In 1986 I was hired by an L.A. ad agency to draw four comic strips advertising an indy action film called Jake Speed. The movie was a one-man show. Wayne Crawford, not-well-known for a handful of small films like Valley Girl, Barracuda, and Night of the Comet, produced, wrote, directed and starred.

The movie was sort of Romancing the Stone in reverse. A woman seeking her kidnapped sister is aided by a man who seems to be the real-life incarnation of Jake Speed, hero of a series of paperback books. There follow lots of one-liners, high-speed chases, and explosions.

The agency came up with a month-long teaser campaign. They wrote a mini-adventure, supposedly a prequel to the movie, in the form of four daily-size comic strips. One strip would appear each week during the month preceding the film's release. On the fifth week the strip's position on the page would be filled by the regular movie ad.

I don't know what went wrong--the strips were delivered to the agency on schedule--but the first one didn't appear in the Times until two weeks before Jake Speed opened. The remaining three were run in a block the following week. Then the movie opened and, 100 minutes later, disappeared.

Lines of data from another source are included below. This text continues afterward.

{"formula": "monoclinic GaAl2", "sg": "No. 15", "xc": "RPBE", "electronic density of states near the Fermi level (within about 0.2 eV) [states/eV per atom]": 0.381}
{"formula": "NaCl-type AgI", "case": "+0.8% biaxial strain in the (001) plane", "xc": "GGA-PBEsol", "strain-induced change in total energy [meV atom⁻¹]": 0.767, "half-trace of the in-plane stress tensor (compression negative) [GPa]": 0.569}
{"formula": "rhombohedral ZrTaSi2", "sg": "No. 166", "xc": "PET-MAD-S 1.6 (machine-learned potential)", "bulk modulus K [GPa]": 139}
{"formula": "orthorhombic ScTaGa2As2", "sg": "No. 22", "case": "+1.5% biaxial strain in the (100) plane", "xc": "SevenNet-l3i5 (machine-learned potential)", "strain-induced change in total energy [meV atom⁻¹]": 3.785, "half-trace of the in-plane stress tensor (compression negative) [GPa]": 2.238}
{"formula": "trigonal Zn6S2Se3Te", "sg": "No. 156", "xc": "PET-OMAD-S+D3(BJ) (machine-learned potential)", "G_Hill [GPa]": 28.17, "Hill-averaged Young's modulus [GPa]": 74.28, "single-crystal elastic constant C11 [GPa]": 106.7, "single-crystal elastic constant C12 [GPa]": 53.01, "single-crystal elastic constant C13 [GPa]": 42.03, "single-crystal elastic constant C33 [GPa]": 126.2}
{"formula": "tetragonal Al3As2Sb", "sg": "No. 119", "case": "-1% biaxial strain in the (001) plane", "xc": "DFT-LDA", "computed smallest direct gap [eV]": 1.297}
{"formula": "CdZn4SSe4", "sg": "R3m", "xc": "Stillinger-Weber (force field)", "G_Hill [GPa]": 30.71, "Hill-averaged Young's modulus [GPa]": 79.88, "single-crystal elastic constant C11 [GPa]": 109.1, "single-crystal elastic constant C12 [GPa]": 46.38, "single-crystal elastic constant C13 [GPa]": 43.57, "single-crystal elastic constant C33 [GPa]": 115.5}
{"formula": "trigonal Zr2SSe3", "sg": "No. 156", "xc": "rev-vdW-DF2", "volume [Å^3/atom]": 25}
{"formula": "ZnSc2O4 spinel", "case": "-2% biaxial strain in the (001) plane", "xc": "GGA-PBEsol", "strain-induced change in total energy [meV atom⁻¹]": 7.235, "half-trace of the in-plane stress tensor (compression negative) [GPa]": -5.029}
{"formula": "wurtzite SiGe", "sg": "P63mc", "xc": "DFT-LDA", "bulk modulus K [GPa]": 85}
{"formula": "berthierite (FeSb2S4)", "xc": "r²SCAN", "longest Fe–X distance (X = first-shell neighbor) [Å]": 2.387}
{"formula": "tetragonal NaMnP", "sg": "No. 129", "xc": "GGA-PBEsol", "volume [Å^3/atom]": 16}
{"formula": "tetragonal GaAlO3", "sg": "No. 140", "xc": "revPBE", "remark": "doubtful: it includes the strain energy of another functional's geometry", "E_f [eV per atom]": -1.8}
{"formula": "hexagonal Ti2TaC2Si", "sg": "No. 186", "case": "+1.5% biaxial strain in the (0001) plane", "xc": "GGA-PBE", "remark": "doubtful", "strain-induced change in total energy [meV atom⁻¹]": 5.377}
{"formula": "Pt2Si", "sg": "I4/mmm", "case": "+3.6% biaxial strain in the (110) plane", "xc": "GGA-PBEsol", "electronic density of states near the Fermi level (within about 0.2 eV) [states/eV per atom]": 0.267, "average Fermi velocity [10⁵ m/s]": 10.20, "strain-induced change in total energy [meV atom⁻¹]": 51.97, "half-trace of the in-plane stress tensor (compression negative) [GPa]": 14.19}
{"formula": "trigonal Al2PAs", "sg": "No. 156", "case": "+2% biaxial strain in the (0001) plane, other dimensions held", "xc": "GFN1-xTB (tight binding)", "strain-induced change in total energy [meV atom⁻¹]": 8.313, "half-trace of the in-plane stress tensor (compression negative) [GPa]": 2.909}
{"formula": "chalcopyrite MgSiN2", "xc": "GGA-PBEsol", "E_f [eV per atom]": -1.4}
{"formula": "tetragonal BaCdPF", "sg": "No. 129", "xc": "optB88-vdW", "volume [Å^3/atom]": 23}
{"formula": "γ-CuTi-type TiAg", "xc": "PET-OMAD-S (machine-learned potential)", "remark": "without LO-TO splitting", "highest phonon wavenumber at q = 0 (without LO–TO splitting) [cm-1]": 290}
{"formula": "trigonal AuBiSe2", "sg": "No. 156", "xc": "GGA-PBEsol", "a-axis length [Å]": 4.336, "lattice parameter c [Å]": 7.048, "density ρ [g/cm³]": 8.157, "⟨dNN⟩ [Å]": 2.705}
{"formula": "orthorhombic SnGe3Se4", "sg": "No. 65", "xc": "GGA-PBEsol", "density ρ [g/cm³]": 5.983, "⟨dNN⟩ [Å]": 2.794, "a-axis length [Å]": 8.018, "cell parameter along the b axis [Å]": 11.32, "lattice parameter c [Å]": 3.991, "average Se-site bond length (6 nearest neighbors) [Å]": 2.830}
{"formula": "trigonal InGaAl2N4", "sg": "No. 156", "case": "+3% uniaxial strain along [0001]", "xc": "GGA-PBE", "remark": "doubtful", "relative permittivity εr (electronic contribution, averaged over directions)": 6.163, "orientationally averaged refractive index in the long-wavelength limit": 2.483}
{"formula": "Ga3Al3As5Sb", "sg": "P3m1", "xc": "GGA-PBE", "remark": "doubtful: it includes the strain energy of another functional's geometry", "E_f [eV per atom]": -0.4}
{"formula": "trigonal Ga5Al3Se8", "sg": "No. 156", "case": "-1% biaxial strain in the (0001) plane", "xc": "PBE+D3(BJ)", "orientationally averaged effective hole mass (harmonic average) [mₑ]": 0.339, "strain-induced change in total energy [meV atom⁻¹]": 1.761, "half-trace of the in-plane stress tensor (compression negative) [GPa]": -1.173}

Here are the four strips. [In the movie "Reno Melon" was the author of the Jake Speed paperbacks.] I've never seen the movie. Reviews of the time savaged it. I remember one writer noted that Wayne Crawford had "all the charisma of a can of tuna." Many remarked that the body-count was unusually high even for such a genre film. On the other hand, IMDB offers nearly two dozen reviews praising Jake Speed as an unjustly-ignored minor classic. One thing I do know: the "production values" on the strips were much higher than those of the low-budget feature...a sad truth as old as the first comic adaptation of a motion picture.

1 comment:

Brad Mengel said...

Hi Smurfwacker,

I'm doing some posts on my blog Brad's Pulpy Blog on Jake Speed and I was wondering if I could repost the comic strip there?